In the demo, there's a particularly disquieting event in one of the houses. In the living room, two spirits are talking. Balled-up, crusty, bloody tissues litter the carpet. A mother is telling her husband about her children suddenly, and for no reason, beginning to bleed, and shortly after falling asleep and being unable to wake up -- and then finally, quite likely, utterly disappearing. She can't face checking to see if they're still there.
After a moment like that, says Turner, "you're like, 'God, there's not enough space for us to be able to think about that, because there's the next one there.' So you're like, 'We need to expand the environment. We need to give the player a couple of minutes, maybe, to really let that sink in.'"
The team recently removed a quick-run button from the game's debug mode so testers would be forced to test for the intended creative experience, too.

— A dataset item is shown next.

First-principles data

Calculations on F6 Mn1 Pd1 Tl2 in #123 with r2SCAN+U yield a density ρ of 7.31 g/cc and an E_compound − E_competing phases of 20 meV atom⁻¹. With r2SCAN+D4, we obtain for carbon tetrachloride-III an enthalpy of formation of -0.3 eV atom⁻¹. With r2SCAN+rVV10, we obtain for Ag2 Cl6 Pd1 in #162 an enthalpy of formation of -0.7 eV atom⁻¹. Calculations on ordered Mg0.5Hg0.5O in #194 with DFT (PBEsol) yield a density ρ of 8.03 g/cc. Calculations on GaZr4Se4S4 in F-43m with DFT (PBE) yield a volume of 24 Å³/atom. With DFT (PBE), we obtain for Ga1 V7 in #200 a density ρ of 6.50 g/cc, an E_compound − E_competing phases of -17 meV atom⁻¹, an atomisation energy per atom of 5.14 eV atom⁻¹ and a density of states at the Fermi level of 1.03 per eV per atom. With r2SCAN+rVV10, we obtain for Cs1 Hf2 Lu1 O6 in #63 an enthalpy of formation of -3.5 eV atom⁻¹. With r2SCAN+rVV10, we obtain for Al2 Ba1 Pd1 Sn1 in #129 an enthalpy of formation of -0.5 eV atom⁻¹. Calculations on Li5BO4 in Pmmn with DFT (PBE) yield a density ρ of 2.22 g/cc, an E_compound − E_competing phases of 50 meV atom⁻¹ and an atomisation energy per atom of 4.76 eV atom⁻¹. With HSE06 hybrid DFT, we obtain for Al1 Ba2 Se5 Y1 in #11 a theoretical direct band gap of 2.15 eV. With r2SCAN meta-GGA, we obtain for K2 Pt1 in #194 a net spin moment of 0.0 μ_B/atom. With r2SCAN meta-GGA, we obtain for Nb3 Sb1 in #223 an enthalpy of formation of -0.4 eV atom⁻¹. With DFT (PBE), we obtain for Ca1 Cu2 in #74 a net spin moment of 0.0 μ_B/atom. Calculations on As2 Ca2 Gd1 in #166 with r2SCAN meta-GGA yield a volume of 32 Å³/atom. With DFT (PBE), we obtain for VIr2Zn in Fm-3m a density ρ of 14.90 g/cc, an E_compound − E_competing phases of 101 meV atom⁻¹, an atomisation energy per atom of 5.61 eV atom⁻¹ and a density of states at the Fermi level of 1.31 per eV per atom. Calculations on Ti7In in P-6m2 with r2SCAN meta-GGA yield a net spin moment of 0.0 μ_B/atom. Calculations on lanthanum tungsten nitride in #33 with r2SCAN meta-GGA yield a volume of 13 Å³/atom. Calculations on Ac1 Er6 Ir2 Po2 in #44 with r2SCAN meta-GGA yield a density ρ of 10.91 g/cc, an E_compound − E_competing phases of 50 meV atom⁻¹ and a density of states at the Fermi level of 0.80 per eV per atom. Calculations on Fe5 Ge9 Mg2 Mn4 in #35 with r2SCAN meta-GGA yield a largest atomic magnetic moment of 2.84 μB, a magnetization of 0.24 T, a spin polarization ratio at the Fermi energy (absolute value) of 33 % and an energetic preference for ferromagnetism over the lowest-lying alternative ordering of -26 meV per magnetic atom. With r2SCAN+D4, we obtain for ordered NbBr2.5Cl1.5 in #9 (NM calculation) a volume of 27 Å³/atom. With HSE06 hybrid DFT, we obtain for Br2 Cl4 O1 Se1 in #1 a theoretical direct band gap of 3.36 eV. With r2SCAN+D4, we obtain for I1 N1 O3 in #4 a net spin moment of 0.0 μ_B/atom. With r2SCAN+U, we obtain for Al1 Cr1 O6 Y2 in #14 an enthalpy of formation of -3.5 eV atom⁻¹. Calculations on mawsonite (Cu6Fe2SnS8) with r2SCAN meta-GGA yield a net spin moment of 0.0 μ_B/atom. With r2SCAN+rVV10, we obtain for CaMn2Bi2 in P-3m1 a density ρ of 6.82 g/cc, an E_compound − E_competing phases of 8 meV atom⁻¹ and an atomisation energy per atom of 3.25 eV atom⁻¹. Calculations on Ba2 Ni1 O6 Os1 in #186 with r2SCAN meta-GGA yield a density ρ of 7.58 g/cc, an atomisation energy per atom of 5.45 eV atom⁻¹ and a density of states at the Fermi level of 0.397 per eV per atom. With HSE06 hybrid DFT, we obtain for gallium triiodide in #148 a theoretical direct band gap of 2.16 eV. Calculations on H4 N2 V5 in #139 with DFT (PBE) yield a density ρ of 5.50 g/cc, an E_compound − E_competing phases of 62 meV atom⁻¹, an atomisation energy per atom of 4.76 eV atom⁻¹ and a density of states at the Fermi level of 0.65 per eV per atom. Calculations on I1 Os1 Th1 in #194 with r2SCAN+rVV10 (remark: the magnetic order is undecided) yield a net spin moment of 0.2 μ_B/atom. Calculations on Li7 Sn1 in #166 with DFT (PBE) yield a density ρ of 1.87 g/cc, an atomisation energy per atom of 2.02 eV atom⁻¹ and a density of states at the Fermi level of 0.27 per eV per atom. Calculations on Cu1 Pb1 S3 Sc1 in #63 with HSE06 hybrid DFT yield a theoretical direct band gap of 2.36 eV. With r2SCAN meta-GGA, we obtain for GaCrSe3 in Pnma a density ρ of 4.93 g/cc, an E_compound − E_competing phases of -26 meV atom⁻¹ and an atomisation energy per atom of 3.58 eV atom⁻¹.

"It's obviously a very iterative process," he notes. "The game's been in development for coming up to like two and a quarter years, so the story has changed an awful lot, but the environment has molded around that story, and around that philosophy of delivering story and then contemplating and reflecting on it."
"I know that's been stressful for the art team. You tell them, 'All right, we have to go back into the height map now,' when they think it's locked, and we need to go and tweak it."
The town may be realistic, but it's a controlled realism -- one that supports the story in more than one way: Atmospherically, sure, but also mechanically: "The thing is, we've deliberately crafted a game that's mechanics-light. The story is the gameplay, and the uncovering of the story and the way you go about that is what we're hoping players will ultimately find rewarding about the game."
According to Turner, Pinchbeck "is quoted as to have said, 'The only fail state for the game is if players don't care about the story.' That's quite a high bar to set for yourself." And it's one many games would never consider setting.